Questions: Differentiate the function. g(x)=1/(sqrt(x))+sqrt[5](x) g'(x)=

Transcript text: Differentiate the function. \[ \begin{array}{r} g(x)=\frac{1}{\sqrt{x}}+\sqrt[5]{x} \\ g^{\prime}(x)=\square \end{array} \]

Solution

Solution Steps

To differentiate the function \( g(x) = \frac{1}{\sqrt{x}} + \sqrt[5]{x} \), we will apply the rules of differentiation. The first term can be rewritten as \( x^{-1/2} \) and the second term as \( x^{1/5} \). We will use the power rule for differentiation, which states that the derivative of \( x^n \) is \( n \cdot x^{n-1} \).

Step 1: Rewrite the Function

The given function is \( g(x) = \frac{1}{\sqrt{x}} + \sqrt[5]{x} \). We can rewrite this function using exponents: \[ g(x) = x^{-1/2} + x^{1/5} \]

Step 2: Apply the Power Rule

To differentiate the function, we apply the power rule, which states that the derivative of \( x^n \) is \( n \cdot x^{n-1} \).

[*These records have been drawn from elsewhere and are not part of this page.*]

We ran HSE06 on triclinic CoV2O6 (remark: the magnetic order is undecided) and found that its highest magnetic moment on any atom is 2.61 Bohr magnetons and its μ_0M_s is 0.35 T. In the lab, it shows a saturation moment per atom of 0.3222 μB (powder, in a saturating field, 2 K, magnetisation isotherm). In the lab, CoV2O6 (C2/m) shows an ordered moment of 4.77 μB (for Co, 4 K, neutron powder diffraction).

When Tl4HfTe4 (R-3, #148) is calculated with r²SCAN+rVV10, the modulus of rigidity is 11 GPa and the modulus of elasticity in tension is 30 GPa.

Within r2SCAN+DMFT at 600 K, high-pressure orthorhombic WO₂ (double counting: following, kelvin: 600) is found to have a magnetic ions' share of the states at the poorer edge of the gap by DMFT, taken as 0 if there is no gap or a wide band sets it of 0.00 %.

the barium niobium oxide Ba₂Nb₃O₉ [#164] (double counting: following, kelvin: 600) was studied in r2SCAN+DMFT at 600 K, where its magnetic ions' share of the states at the poorer edge of the gap by DMFT, taken as 0 if there is no gap or a wide band sets it equals 0.00 %.

Within r2SCAN+DMFT at 600 K, the copper beryllium oxide CuBeO₂ [#131] (double counting: following, kelvin: 600) is found to have a magnetic ions' share of the states at the poorer edge of the gap by DMFT, taken as 0 if there is no gap or a wide band sets it of 46 %.

Within r2SCAN+DMFT at 600 K with a fixed double counting, the Ca-Ti-Nb-In compound CaTi₂NbIn₂ [#123] (double counting: fixed, kelvin: 600) is found to have a magnetic ions' share of the states at the poorer edge of the gap by DMFT, taken as 0 if there is no gap or a wide band sets it of 0.00 %.

Within r2SCAN+DMFT at 600 K with a fixed double counting, IrPdPt [P4/nmm] (double counting: fixed, kelvin: 600) is found to have a magnetic ions' share of the states at the poorer edge of the gap by DMFT, taken as 0 if there is no gap or a wide band sets it of 0.00 %.

Mg4NiO5 [C2/m] (double counting: following, kelvin: 600) was studied in r2SCAN+DMFT at 600 K, where its magnetic ions' share of the states at the poorer edge of the gap by DMFT, taken as 0 if there is no gap or a wide band sets it equals 60 %.

RbMnP [P4/nmm] (double counting: following, kelvin: 600) was studied in PBEsol+DMFT at 600 K, where its magnetic ions' share of the states at the poorer edge of the gap by DMFT, taken as 0 if there is no gap or a wide band sets it equals 0.00 %.

Within r2SCAN+DMFT at 600 K, AgCl2 [I41/amd] (double counting: following, kelvin: 600) is found to have a magnetic ions' share of the states at the poorer edge of the gap by DMFT, taken as 0 if there is no gap or a wide band sets it of 0.00 %.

For the first term \( x^{-1/2} \), the derivative is: \[ -\frac{1}{2} \cdot x^{-3/2} = -\frac{1}{2x^{3/2}} \]
For the second term \( x^{1/5} \), the derivative is: \[ \frac{1}{5} \cdot x^{-4/5} = \frac{1}{5x^{4/5}} \]

Step 3: Combine the Derivatives

Combine the derivatives of the two terms to find \( g'(x) \): \[ g'(x) = -\frac{1}{2x^{3/2}} + \frac{1}{5x^{4/5}} \]